The HITAC 8700 was developed commercially by using the technological results of this project. It features Japan's first 32-bit virtual addressing architecture, multi-processors sharing main memory, a buffer memory system, and an advanced memory protection mechanism. Performance was at the top level in the world at that time.
It employed IC composed of an average of three gates and LSI composed of an average of 30 gates. The operating time was 1.5 nanoseconds per gate.
It achieved higher reliability by retrying an instruction when an error occurred in its execution, correcting an error automatically when it occurred during a memory read, and testing to detect a failure part.
Instructions and arithmetic operations were controlled by microcode stored in a high-speed wire memory. Some processes which were used frequently were implemented by firmware.

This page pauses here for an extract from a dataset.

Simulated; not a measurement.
{"formula": "Mg2SbN3", "space_group": "Cmc2_1", "property": "point defect", "of": {"defect": "N vacancy", "site": ["N", "8b", 0.1606, 0.1745, 0.3893]}, "method": {"name": "HSE06 supercell at one k-point, with the atoms held where r²SCAN left them after a search in PBEsol, and corrected for its size", "program": "VASP 6.6.1, with our DFT code for the band gap and the permittivities, and pydefect 0.10.1 for the correction", "known_error": "Seven anion vacancies' levels were 0.5 eV from measured ones on average."}, "notes": ["The remaining notes are on the crystal's structure and ground state.", "The gap in r²SCAN is typically 20 to 30% too narrow, by our tests."], "caution": "Some of these results are doubtful; see the notes after them.", "values": {"host_band_gap_eV": 2.7, "stable_charges": [1, 0], "further_charges_may_be_stable": true, "transition_levels": [{"charges": "+1/0", "above_valence_band_eV": 2.66, "below_conduction_band_eV": 0.04, "kind": "shallow donor"}]}, "structure": {"cell": {"a": 10.257, "b": 5.897, "c": 5.357}, "sites": [["Mg", "8b", 0.1703, 0.1622, 0], ["Sb", "4a", 0, 0.3244, 0.4942], ["N", "4a", 0, 0.347, 0.8752], ["N", "8b", 0.1606, 0.1745, 0.3893]], "relaxed_in": "r²SCAN", "starting_structure": "a calculated one from the Materials Project"}, "ground_state": {"method": "r²SCAN", "program": "our DFT code", "energy_above_hull_meV_per_atom": 0, "magnetic_order": "none"}, "notes_on_the_results": {"notes": ["Charges from +3 to +1 were calculated, in a supercell of 72 atoms whose images lie 10.3 Å apart. There, at one mean-value k-point, away from Γ, VASP relaxed seven defect structures with PBEsol, and then, with r²SCAN, the best at each charge that the defect held. A relaxation stops, often at its first step in the second functional, once it is predicted to gain under 4 meV more in the first or 8 meV in the second, and that gain is counted. One that runs out of steps may have up to 50 meV left. The size correction (after Kumagai and Oba) uses a static permittivity of 8.1 to 10.4 by axis. Of two sites it is on the one that is lowest at a charge of +3, by 1.02 eV in PBEsol. Its other charges were started only there, and on another site its levels may differ.", "VASP then ran HSE06 on two of the defect's structures and on the perfect cell, with the atoms held. Those are the states that were stable in r²SCAN or might become so, and the hybrid hasn't tested any other charge. The valence-band top is the perfect cell's highest level, moved by r²SCAN's step from its k-point to the true top, and the gap of 2.7 eV is HSE06's by our DFT code. These values leave out spin–orbit coupling, which hardly changes the ground state's gap.", "As the Fermi level rises through the gap, the defect's charge seems to go from +1 to 0. (+1/0) is shallow: no supercell had that charge, and a hydrogen-like model with a calculated band mass of 0.24 free-electron masses binds it by roughly 0.042 eV. No negative state was found to be stable in the gap.", "Counting from the valence-band top, the study from r²SCAN's energies, in the same gap, has (+1/0) shallow, about 0.042 eV from the conduction-band bottom by a hydrogen-like model.", "At a charge of +1, its nearest Sb (at first 1.95 Å away) moves about 0.2 Å inwards, and its 3 nearest Mg (at first 2.08 Å away) move by 0.2 to 0.6 Å outwards.", "At a charge of +2, HSE06 leaves a force of 1.0 eV/Å, net of any in the perfect cell, on an atom of a localised state that misses being stable by 0.12 eV, so that state might gain up to some tenths of an eV by relaxing.", "No run was made at a charge of 0, so a deeper state there isn't ruled out. No run was made at a negative charge, since the search stops where PBEsol shows no level of the defect's own for more electrons, so such a state isn't ruled out.", "The study in r²SCAN has these doubts, which the hybrid hasn't tested. A separate search, for the crystal's doping limits, found this defect lower, with a formation energy at the valence-band top of 4.05 eV at a charge of −1, though perhaps on another site. So a stable charge or a level may be missing or wrong here.", "A shallow level's depth isn't the hybrid's own, since the model takes its mass and permittivity from the study in r²SCAN. HSE06 often makes so wide a gap too narrow, by a few tenths of an eV or, in the widest, by over 2 eV, so levels may lie further from one edge or both than is given, and one just inside the true gap may be missed.", "The remaining notes are on the crystal's structure and ground state.", "An estimate puts this formula's other structure higher. It rests on a stored DFT result in our DFT code's r²SCAN+rVV10, shifted by a fit to the scale of our DFT code's r²SCAN. Only the shift depends on a structure that a learned potential relaxed."]}, "run_times": {"this_property": ["Our DFT code, r²SCAN single point (12 atoms, 72 k-points): 8 s on 4 vCPUs (AMD EPYC).", "Our DFT code, HSE06 single point with band energies (12 atoms, 64 k-points, bands at 2 k-points): 38 s on 16 vCPUs (AMD EPYC).", "Our DFT code, r²SCAN single point with band energies (12 atoms, 150 k-points, bands at 4 k-points): 11 s on 4 vCPUs (AMD EPYC).", "Our DFT code, r²SCAN DFPT Γ-point phonons, permittivity and Born charges with their ground state (12 atoms, 96 k-points, further k-points of its own for the field's response): 3.0 min on 4 vCPUs (Intel Xeon Platinum 8488C).", "pydefect, finite-size charge corrections, 11 runs: 1 to 4 s each on 4 vCPUs, summing to 27 s.", "Its runs, timed or not, include those on the perfect crystal, and the semilocal search for the defect's structures."]}}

This enabled those processes to be executed two to three times faster.
The first machine was delivered to the Tokai Bank in May 1972. HITAC 8700 was adopted in the Japanese National Railways seat reservation system (MARS 105), and used for a wide range of applications such as large-scale online systems, bulk batch processing systems, and timesharing systems which were used simultaneously by a lot of users.